__Your objective__
Output only the lines below that start at the line containing "Ga2InB3N6 (P3m1); PET-OMat-S" and end at the line containing "θ-TaN (P-6m2); DFT-PBE", with both ends kept.

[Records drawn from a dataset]
····················

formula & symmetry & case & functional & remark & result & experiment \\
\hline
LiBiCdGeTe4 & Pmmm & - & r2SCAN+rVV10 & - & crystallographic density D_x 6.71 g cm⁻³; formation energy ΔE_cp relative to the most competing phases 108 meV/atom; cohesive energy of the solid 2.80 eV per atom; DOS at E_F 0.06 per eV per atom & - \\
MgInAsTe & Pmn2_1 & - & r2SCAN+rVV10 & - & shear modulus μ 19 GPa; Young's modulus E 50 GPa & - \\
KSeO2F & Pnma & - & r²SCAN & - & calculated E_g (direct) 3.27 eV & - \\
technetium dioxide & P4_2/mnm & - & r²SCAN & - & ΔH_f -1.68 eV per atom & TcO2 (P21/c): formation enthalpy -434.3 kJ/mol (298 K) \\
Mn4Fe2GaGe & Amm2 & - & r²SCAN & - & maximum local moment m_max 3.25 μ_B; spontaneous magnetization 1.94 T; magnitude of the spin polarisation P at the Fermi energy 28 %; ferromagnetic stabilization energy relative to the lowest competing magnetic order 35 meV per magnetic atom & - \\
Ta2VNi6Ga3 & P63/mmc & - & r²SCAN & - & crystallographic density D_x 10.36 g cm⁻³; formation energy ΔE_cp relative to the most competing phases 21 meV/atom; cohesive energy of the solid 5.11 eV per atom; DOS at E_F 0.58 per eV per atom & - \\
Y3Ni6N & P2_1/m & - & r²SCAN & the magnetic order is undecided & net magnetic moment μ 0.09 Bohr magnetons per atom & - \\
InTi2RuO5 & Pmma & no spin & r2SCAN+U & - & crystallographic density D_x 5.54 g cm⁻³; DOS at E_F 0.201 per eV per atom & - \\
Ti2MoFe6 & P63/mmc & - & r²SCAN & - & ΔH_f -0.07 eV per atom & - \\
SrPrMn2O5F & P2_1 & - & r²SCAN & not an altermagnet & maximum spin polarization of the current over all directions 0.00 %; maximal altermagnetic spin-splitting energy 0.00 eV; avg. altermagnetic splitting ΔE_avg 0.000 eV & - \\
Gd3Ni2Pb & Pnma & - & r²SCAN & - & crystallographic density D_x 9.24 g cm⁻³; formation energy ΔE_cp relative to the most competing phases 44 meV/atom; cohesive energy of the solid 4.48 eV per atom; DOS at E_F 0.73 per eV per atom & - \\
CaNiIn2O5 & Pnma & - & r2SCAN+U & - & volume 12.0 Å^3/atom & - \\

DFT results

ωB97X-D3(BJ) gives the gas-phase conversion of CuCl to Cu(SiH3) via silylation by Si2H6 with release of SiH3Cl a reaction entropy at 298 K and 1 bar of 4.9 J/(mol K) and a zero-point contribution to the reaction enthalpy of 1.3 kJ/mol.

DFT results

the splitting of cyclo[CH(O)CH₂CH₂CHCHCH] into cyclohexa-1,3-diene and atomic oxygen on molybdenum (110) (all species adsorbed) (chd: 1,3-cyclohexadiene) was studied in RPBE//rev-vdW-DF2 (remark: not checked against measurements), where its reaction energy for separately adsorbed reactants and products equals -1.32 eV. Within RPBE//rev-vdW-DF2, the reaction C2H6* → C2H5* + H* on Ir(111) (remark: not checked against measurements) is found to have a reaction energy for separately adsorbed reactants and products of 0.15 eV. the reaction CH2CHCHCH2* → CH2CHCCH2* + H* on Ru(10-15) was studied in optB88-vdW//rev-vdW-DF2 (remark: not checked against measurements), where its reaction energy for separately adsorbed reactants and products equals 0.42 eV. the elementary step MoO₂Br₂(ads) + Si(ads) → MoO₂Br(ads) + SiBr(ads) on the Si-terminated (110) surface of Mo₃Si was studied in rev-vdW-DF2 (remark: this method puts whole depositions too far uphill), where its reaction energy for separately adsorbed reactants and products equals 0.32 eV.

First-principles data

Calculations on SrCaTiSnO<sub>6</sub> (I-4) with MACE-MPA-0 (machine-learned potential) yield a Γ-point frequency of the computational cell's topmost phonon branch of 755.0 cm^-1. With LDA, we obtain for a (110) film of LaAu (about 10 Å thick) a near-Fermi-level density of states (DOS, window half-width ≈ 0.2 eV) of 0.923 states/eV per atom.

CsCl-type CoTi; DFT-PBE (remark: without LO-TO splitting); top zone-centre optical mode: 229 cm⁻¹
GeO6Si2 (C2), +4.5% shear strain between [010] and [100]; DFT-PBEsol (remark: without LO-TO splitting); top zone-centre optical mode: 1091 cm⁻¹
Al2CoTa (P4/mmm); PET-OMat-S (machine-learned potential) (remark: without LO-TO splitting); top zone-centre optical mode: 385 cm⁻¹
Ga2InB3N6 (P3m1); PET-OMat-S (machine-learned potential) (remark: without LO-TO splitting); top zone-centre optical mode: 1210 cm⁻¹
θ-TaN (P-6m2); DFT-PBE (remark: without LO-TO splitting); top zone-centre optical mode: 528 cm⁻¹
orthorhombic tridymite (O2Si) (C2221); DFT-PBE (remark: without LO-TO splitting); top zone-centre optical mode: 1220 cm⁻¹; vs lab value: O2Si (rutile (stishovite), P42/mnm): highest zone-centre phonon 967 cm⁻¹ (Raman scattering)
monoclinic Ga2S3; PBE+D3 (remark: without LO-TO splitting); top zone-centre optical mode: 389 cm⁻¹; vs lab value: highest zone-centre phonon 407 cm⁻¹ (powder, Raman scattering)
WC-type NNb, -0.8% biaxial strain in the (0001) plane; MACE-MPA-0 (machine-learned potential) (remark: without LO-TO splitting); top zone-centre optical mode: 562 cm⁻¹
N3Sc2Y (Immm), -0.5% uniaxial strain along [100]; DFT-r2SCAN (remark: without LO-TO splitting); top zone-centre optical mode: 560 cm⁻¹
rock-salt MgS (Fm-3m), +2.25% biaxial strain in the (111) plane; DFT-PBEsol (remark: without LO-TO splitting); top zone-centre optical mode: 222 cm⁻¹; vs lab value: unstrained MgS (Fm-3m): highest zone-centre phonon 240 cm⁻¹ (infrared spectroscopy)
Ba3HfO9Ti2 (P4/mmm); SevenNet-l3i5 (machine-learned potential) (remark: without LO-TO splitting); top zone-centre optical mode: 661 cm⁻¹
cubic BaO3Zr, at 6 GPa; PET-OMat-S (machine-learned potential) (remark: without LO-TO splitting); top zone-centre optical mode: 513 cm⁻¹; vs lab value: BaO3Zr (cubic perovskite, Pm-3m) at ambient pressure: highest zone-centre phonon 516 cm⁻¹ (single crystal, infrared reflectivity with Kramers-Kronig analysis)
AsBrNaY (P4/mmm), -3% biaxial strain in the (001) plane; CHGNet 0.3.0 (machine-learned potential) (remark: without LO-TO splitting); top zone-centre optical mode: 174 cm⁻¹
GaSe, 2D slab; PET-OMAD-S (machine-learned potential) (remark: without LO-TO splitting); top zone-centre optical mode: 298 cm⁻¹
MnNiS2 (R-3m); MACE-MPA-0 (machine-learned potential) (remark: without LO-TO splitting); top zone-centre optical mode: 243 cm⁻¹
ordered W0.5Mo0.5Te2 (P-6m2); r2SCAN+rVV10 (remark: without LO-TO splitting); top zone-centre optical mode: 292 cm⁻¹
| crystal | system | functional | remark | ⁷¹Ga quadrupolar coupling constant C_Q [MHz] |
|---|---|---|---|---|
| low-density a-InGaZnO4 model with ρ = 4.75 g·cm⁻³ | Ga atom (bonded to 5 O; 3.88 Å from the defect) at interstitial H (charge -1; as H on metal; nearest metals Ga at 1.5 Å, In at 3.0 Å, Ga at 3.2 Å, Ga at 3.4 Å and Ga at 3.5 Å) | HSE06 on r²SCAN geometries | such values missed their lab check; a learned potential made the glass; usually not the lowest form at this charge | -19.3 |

····················

__Task answer__
Ga2InB3N6 (P3m1); PET-OMat-S (machine-learned potential) (remark: without LO-TO splitting); top zone-centre optical mode: 1210 cm⁻¹
θ-TaN (P-6m2); DFT-PBE (remark: without LO-TO splitting); top zone-centre optical mode: 528 cm⁻¹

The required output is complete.